Alas though, she is a limited gift, with very little more to be found out there, as evidenced by its now-increased price to at least $1800 USD per bottle (our price: $1495 CAN). Note that I also found what I believe was an authentic Ladyburn-labelled bottle of 1975 Rare Ayrshire during my travels in Scotland, which was selling for a whopping $4500 CAN.

Here are a few more of my tasting notes, along with what better-honourary-Scots-than-I have found in my unicorn of whiskies:

EYE Honeyed straw, with the longest and slowest legs possible (Online notes: dark pear juice)

NOSE Fruit, sweet Orchard apple and mild citrus, and a whole-lotta vanilla (Online notes: grassy malt, toasted nuts and a charred sweetness like burned marshmallows and some earthy undertones. Also: creamy and zesty, with red berry fruits and apple peel. Toffee and thick vanilla-laden custard. Also: pineapple)
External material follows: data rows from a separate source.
formula & space group & system & functional & volume [Å³ per atom] & observed \\
\hline
COS & R3m, rhombohedral & pressurized to 0.5 GPa & HSE06+D3 & 21.1 & - \\
MoSnV2 & Ama2, orthorhombic & +1.5% (010) biaxial strain & DFT-PBEsol & 15.4 & - \\
BeCuGaSe3 & Cc, monoclinic & +0.5% (001) biaxial strain & DFT-PBEsol & 20.0 & - \\
NaCl-type PSc & - & - & SOGGA & 17.9 & volume 18.74 Å³/atom (diffraction) \\
Sr6SnO8 & Fm-3m & - & TPSS & 17.6 & - \\
ordered ZrSe1.5Te0.5 & C2/m, monoclinic & - & rev-vdW-DF2 & 26.5 & - \\
La2Ir4GaGe3 & P-4m2 & - & SevenNet-0 (machine-learned potential) & 19.1 & - \\
MgCd5Se3Te3 & Pm & - & SevenNet-0 (machine-learned potential) & 32.5 & - \\
ordered AlAs0.375Sb0.625 & R3m, rhombohedral & 38% unlike-species pairs, R3m ordering & DFT-PBEsol & 26.9 & - \\
CaSn2S3 & P-3m1 & - & DFT (r2SCAN) & 24.5 & - \\
As6O12Os & R-3, rhombohedral & - & optPBE-vdW & 14.9 & - \\
OSiSn3 & Cmcm, orthorhombic & - & DFT-PBEsol & 20.0 & - \\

Computed values

At the DFT (r2SCAN) level, Pd3Ag2Au3 (space group Immm) shows a field gradient Vzz (Ag) of -2.43 ×10²¹ V/m² and a field gradient's asymmetry (Ag) of 0.07.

Calculated properties

Crystal & Symmetry & System & Theory & Remark & Hole mass (harmonic mean over directions) [m_e] \\
\hline
AlTaO4 & Pbcn & -0.5% biaxial strain in the (001) plane & PBEsol & doubtful & 1.454 \\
Computed values

compound	system	method	result
gaseous GeH2(AsH3)	name: (arsine)dihydridogermanium	ωB97M-V//ωB97X-D3(BJ)	Ge 4p component of the MO emptied upon vertical ionization 56 %; Ge 4s component of the MO emptied upon vertical ionization 22 %; H 1s component of the MO emptied upon vertical ionization 18 %; r.m.s. radius of the orbital that loses an electron on vertical ionisation 1.7 Å
gaseous GaMe2(GeH3)	name: (germyl)dimethylgallium	ωB97M-V//ωB97X-D3(BJ)	Ge 4p component of the MO emptied upon vertical ionization 41 %; C 2p component of the MO emptied upon vertical ionization 21 %; Ga 4p component of the MO emptied upon vertical ionization 15 %; H 1s component of the MO emptied upon vertical ionization 13 %; fraction of the vertically ionized orbital outside the occupied free-atom shells 5 %; r.m.s. radius of the orbital that loses an electron on vertical ionisation 2.1 Å
gaseous GeHCl	name: chlorogermylene	ωB97M-V//ωB97X-D3(BJ)	Ge 4p component of the MO emptied upon vertical ionization 36 %; Cl 3p component of the MO emptied upon vertical ionization 23 %; H 1s component of the MO emptied upon vertical ionization 20 %; Ge 4s component of the MO emptied upon vertical ionization 18 %; r.m.s. radius of the orbital that loses an electron on vertical ionisation 1.8 Å
gaseous GeMe2(iPr)	name: isopropyldimethylgermanium	ωB97M-V//ωB97X-D3(BJ)	Ge 4p component of the MO emptied upon vertical ionization 65 %; C 2p component of the MO emptied upon vertical ionization 13 %; Ge 4s component of the MO emptied upon vertical ionization 10 %; H 1s component of the MO emptied upon vertical ionization 8 %; r.m.s. radius of the orbital that loses an electron on vertical ionisation 1.8 Å
gaseous GeH2(NMe2)	name: (dimethylamido)dihydridogermanium	ωB97M-V//ωB97X-D3(BJ)	Ge 4p component of the MO emptied upon vertical ionization 45 %; N 2p component of the MO emptied upon vertical ionization 28 %; H 1s component of the MO emptied upon vertical ionization 14 %; Ge 4s component of the MO emptied upon vertical ionization 10 %; r.m.s. radius of the orbital that loses an electron on vertical ionisation 1.9 Å
gaseous GeMeBr	name: bromo(methyl)germanium	ωB97M-V//ωB97X-D3(BJ)	Ge 4p component of the MO emptied upon vertical ionization 30 %; Br 4p component of the MO emptied upon vertical ionization 24 %; C 2p component of the MO emptied upon vertical ionization 19 %; Ge 4s component of the MO emptied upon vertical ionization 19 %; r.m.s. radius of the orbital that loses an electron on vertical ionisation 2.0 Å
gaseous GeH2I	name: iodogermyl radical	ωB97M-V//ωB97X-D3(BJ)	Ge 4p component of the MO emptied upon vertical ionization 54 %; I 5p component of the MO emptied upon vertical ionization 23 %; Ge 4s component of the MO emptied upon vertical ionization 11 %; H 1s component of the MO emptied upon vertical ionization 9 %; r.m.s. radius of the orbital that loses an electron on vertical ionisation 1.9 Å
gaseous Ge(vinyl)3	name: trivinylgermanium	ωB97M-V//ωB97X-D3(BJ)	Ge 4p component of the MO emptied upon vertical ionization 57 %; C 2p component of the MO emptied upon vertical ionization 30 %; Ge 4s component of the MO emptied upon vertical ionization 8 %; r.m.s. radius of the orbital that loses an electron on vertical ionisation 2.1 Å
Computed values

Q: What does PET-OMat-S (machine-learned potential) give for fcc elemental silver?
A: The shear modulus (Hill average) is 21.85 GPa, the Young's modulus (Hill average) is 60.52 GPa, the elastic constant C11 is 102.4 GPa, the elastic constant C12 is 79.88 GPa, the elastic constant C44 is 33.95 GPa and the Poisson's ratio (Hill average) is 0.385.
Experiment gives Ag (Fm-3m) a shear modulus of 28.6 GPa, a Young's modulus of 79 GPa (fcc), a C11 of 122.2 GPa (single crystal), a C12 of 93.4 GPa (A1, single crystal, 298 K, adiabatic), a C44 of 43.7 GPa (single crystal) and a Poisson's ratio of 0.354 (from Voigt-averaged single-crystal constants).

Q: What does PBE give for ordered ZnS$_{0.75}$Te$_{0.25}$ (space group Cm)?
A: The shear modulus (Hill average) is 28.09 GPa and the Young's modulus (Hill average) is 72.77 GPa.

Q: What does MACE-MPA-0 (machine-learned potential) give for Ca$_2$TiRuO$_6$ (space group P4/mmm)?
A: The shear modulus (Hill average) is 68.53 GPa, the Young's modulus (Hill average) is 182.0 GPa, the elastic constant C11 is 260.5 GPa, the elastic constant C12 is 147.1 GPa, the elastic constant C13 is 119.7 GPa and the elastic constant C33 is 294.3 GPa.

Q: What does PET-OMAD-S (machine-learned potential) give for W$_4$Ti (space group I4/m)?
A: The shear modulus (Hill average) is 92.61 GPa, the Young's modulus (Hill average) is 247.1 GPa, the elastic constant C11 is 365.2 GPa, the elastic constant C12 is 185.6 GPa, the elastic constant C13 is 188.6 GPa and the elastic constant C33 is 377.7 GPa.

Task: estimate the MACE-MPA-0 (machine-learned potential) result for Ca2Mg4AsBi3 (space group Cm).
Answer: shear modulus (Hill average) 22.01 GPa and Young's modulus (Hill average) 55.24 GPa

Q: What does rigid-ion Morse (force field) give for wurtzite magnesia (space group P6$_3$mc)?
A: The shear modulus (Hill average) is 28.04 GPa, the Young's modulus (Hill average) is 77.80 GPa, the elastic constant C11 is 171.6 GPa, the elastic constant C12 is 116.5 GPa, the elastic constant C13 is 103.4 GPa and the elastic constant C33 is 109.0 GPa.
When MgO (Fm-3m) is measured, the shear modulus is 130.2 GPa (experimental value quoted from Sinogeikin and Bass) and the Young's modulus is 300 GPa (298 K).

Q: What does PET-MAD-S 1.6+D3(BJ) (machine-learned potential) give for HgMg$_2$SeTe$_2$ (space group Imm2)?
A: The shear modulus (Hill average) is 12.92 GPa, the Young's modulus (Hill average) is 35.06 GPa, the Poisson's ratio (Hill average) is 0.357, the longitudinal speed of sound in a polycrystal is 3.363 km/s, the transverse speed of sound in a polycrystal is 1.586 km/s and the elastic Debye temperature is 168.4 K.

Task: estimate the PET-MAD-S 1.6 (machine-learned potential) result for InAuSb$_2$ (space group P-4m2) (on the lattice of InGaSb2).
Answer: shear modulus (Hill average) 3.08 GPa, Young's modulus (Hill average) 9.05 GPa, elastic constant C11 57.48 GPa, elastic constant C12 42.55 GPa, elastic constant C13 50.06 GPa and elastic constant C33 50.74 GPa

PALATE Fruit (tropical?), honey, almonds (Online notes: complex fruit, honeyed sweetness, some wood and a nutty overtone. Darker earthier background notes, cumin? Also: cantaloupe melon, rye spice, black forest honey, Madeira cake and citrus)

FINISH Slightly dry finish, with a medium fade, ending with more light notes of almond (Online notes: wood and fruit heavy, notes of nuts and cumin. Also: black pepper, apple strudel).

Thanks to the boys for this awesome opportunity. I’m sure I will hear the wind whispering her name for many years to come.